The Lloyd M. Joshel House, also known simply as the Joshel House, is a private residence in the Hilltop Neighborhood of Denver, Colorado. Built in 1951, it is known as one of the finest examples of the International Style in residential architecture in Denver. The property is a local City of Denver Landmark and is listed in the National Register of Historic Places.

International Style

The Joshel House is a distinctive example of the International Style. The International Style emphasizes the expression of volume rather than mass, balance rather than symmetry, and the absence of ornament. The philosophy underpinning the International Style also promotes, among other things, logical design to support building function and truth to materials. The International Style is rare in residential buildings in Denver, although contemporary commercial examples, including I.M Pei’s Mile High Center, are not uncommon. The International Style contrasts with Usonian and modern expressionist examples more common in the greater Denver area.

The nomination form for inclusion in the National Register of Historic Places describes the architecture of the house:

The Joshel House embodies the distinctive characteristics of the International Style. The Joshel House is devoid of ornament, relying for visual interest, instead, on the materials and on the building’s volume which has been conceived as a cubist composition. The building, which is essentially a cube, is horizontally oriented with ribbon windows, horizontally linked clerestory windows and glass curtain walls. The exterior walls are eave-less. There is a flat roof.

The house was designed by the husband and wife architecture team of Joseph and Louise Marlow, who designed numerous mid-20th Century structures, including the Far View Visitor's Center at Mesa Verde National Park.

Lloyd and Suzanne Joshel

Lloyd M. Joshel and Suzanne Joshel reflected in their lives the changing cultural and social landscape of post World War II era in the United States. Mr. Joshel was a prominent figure in Colorado's Cold War history. Mr. Joshel was born in Geneva, Ill. in 1914 and died in Denver in 1999 at the age of 84. Educated at the University of Illinois and University of Ohio, and at Harvard University, Mr.
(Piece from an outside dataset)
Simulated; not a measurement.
{"formula": "Ac2TiVS6", "space_group": "P2_1/c", "property": "magnetic ordering temperature, exchange couplings and magnons", "method": {"name": "r²SCAN linear response, with a classical Monte Carlo", "program": "The DFT code and UppASD 6.0.2", "known_error": "On insulators it came within a fifth of the measured ordering temperature for 10 of 16 in our first test, but within a quarter for only 3 of 11 in a second, where it gave 0.5 to 5 times the measured one."}, "notes": ["The spins are turned slightly, with all the electrons free to relax, and the energy is mapped on E = −Σ J e·e over pairs of unit vectors, so a positive J favours parallel spins.", "The magnons are from linear spin-wave theory without anisotropy.", "The response is on a k-mesh of 64 points, with 212 empty bands and a smearing of 0.05 eV.", "The Curie–Weiss temperature is much rougher than an ordering temperature, and can have the wrong sign where couplings compete.", "A coupling's neighbours are the number of such pairs that an atom of its first site has, on average.", "With the same couplings, quantum spins S would have mean-field and Curie–Weiss temperatures (S + 1)/S times as large as these classical ones.", "The values leave out spin–orbit coupling.", "The remaining notes are on the crystal's structure and ground state.", "r²SCAN can choose the wrong magnetic order, or give one to a crystal that really has none."], "caution": "Some of these results are doubtful; see the notes after them.", "structure": {"cell": {"a": 6.586, "b": 7.046, "c": 11.562, "beta": 124.55}, "sites": [["Ac", "4e", 0.274, 0.0816, 0.7501], ["Ti", "2a", 0, 0, 0], ["V", "2d", 0.5, 0, 0.5], ["S", "4e", 0.1686, 0.0066, 0.2476], ["S", "4e", 0.232, 0.7015, 0.0408], ["S", "4e", 0.3452, 0.1947, 0.0411]], "relaxed_in": "r²SCAN", "starting_structure": "a calculated one from the Alexandria database"}, "values": {"neel_temperature_K": 54, "mean_field_temperature_K": 80, "curie_weiss_temperature_K": -140, "model_keeps_the_order": true, "magnon_bandwidth_meV": 20, "fastest_magnon_speed_km_per_s": 14, "slowest_magnon_speed_km_per_s": 6.6, "mean_spins_with_what_they_induce_μB": {"V": 2.87}, "chief_couplings": [{"pair": "V–V", "distance_Å": 6.59, "neighbours": 2, "spins": "parallel", "J_meV": -1.79}, {"pair": "V–V", "distance_Å": 6.78, "neighbours": 8, "spins": "opposed", "J_meV": -3.55}, {"pair": "V–V", "distance_Å": 7.05, "neighbours": 2, "spins": "parallel", "J_meV": -2.37}, {"pair": "V–V", "distance_Å": 9.64, "neighbours": 2, "spins": "parallel", "J_meV": 0.41}, {"pair": "V–V", "distance_Å": 9.64, "neighbours": 2, "spins": "parallel", "J_meV": -0.13}]}, "ground_state": {"method": "r²SCAN", "program": "dft", "energy_above_hull_meV_per_atom": 0, "magnetic_order": "antiferromagnetic"}, "notes_on_the_results": {"notes": ["In this calculation it is an insulator, with a gap of 0.37 eV. That is judged on a k-mesh, between whose points so narrow a gap may close.", "All of one atom's couplings add up to: V +20.6 meV. In such a sum each counts as positive where it favours this order. The model fades them out between 7 and 14 Å, and each sum is of the faded ones, though the chief couplings are given whole. In the model, parallel spins lie 28 meV per spin above this order, with the structure held.", "In the model this order is stable against every small turn, so no spiral, canting or other order lies lower.", "In our tests this response put near neighbours' couplings up to about 4 meV too far in favour of the order that it started from. With couplings as weak as these, that can decide whether the order is stable, and raise its temperature and its magnons' energies and speeds.", "The remaining notes are on the crystal's structure and ground state.", "Without a U, the gap in r²SCAN of a compound with moments on an open d shell can be several times too narrow."]}, "run_times": {"this_property": ["r²SCAN single point (20 atoms, 36 k-points, spin-polarised, light settings): 38 s on 16 vCPUs (Intel Xeon).", "r²SCAN single point with exchange couplings (20 atoms, 64 k-points, spin-polarised): 18 min on 16 vCPUs (Intel Xeon).", "UppASD, classical Heisenberg Monte Carlo temperature scan with the model's ground state and spin waves (2 spins and 52 couplings per cell, supercells of some thousands of spins): 24 s on 16 vCPUs (AMD EPYC).", "Together these used 5.0 vCPU-hours."]}}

Joshel was a chemist before and during World War II and, later, a business executive. He became the general manager of Dow Chemicals' Rocky Flats nuclear weapons plant in 1964. Mr. Joshel was general manager during a major fire that caused significant damage and contamination to the Rocky Flats facility.

South facade of Joshel House with Tony Meagar sculpture
South facade of Joshel House with Tony Meagar sculpture (since removed to Burns Park, Denver, Colorado)

Suzanne Joshel was a noted Denver patron of the arts. Ms. Joshel was born in 1921 in Berlin and after attending a year of college in Germany, her family sent her to London to escape the Nazis. Ms. Joshel met Lloyd Joshel in the United States and married him in 1947. They were divorced in 1994. Ms. Joshel was active in numerous causes, including helping pass the Voting Rights Act, and she was president of the Colorado League of Women Voters. Ms. Joshel amassed a large art collection, and the gardens at the Joshel House were dotted with many sculptures collected by her. Ms. Joshel died in 2009.

Historic Designation

The Joshel House was nominated for inclusion on the National Register of Historic Places and was officially entered into the register in on December 28, 1995. The nomination form described the significance of the house as “the best example of a post World War II International Style residence in Denver.” At the time of its entry into the register, it was one of only a very few post World War II residences considered eligible for the National Register. The Joshel House was designated as a City of Denver Landmark on November 10, 1994.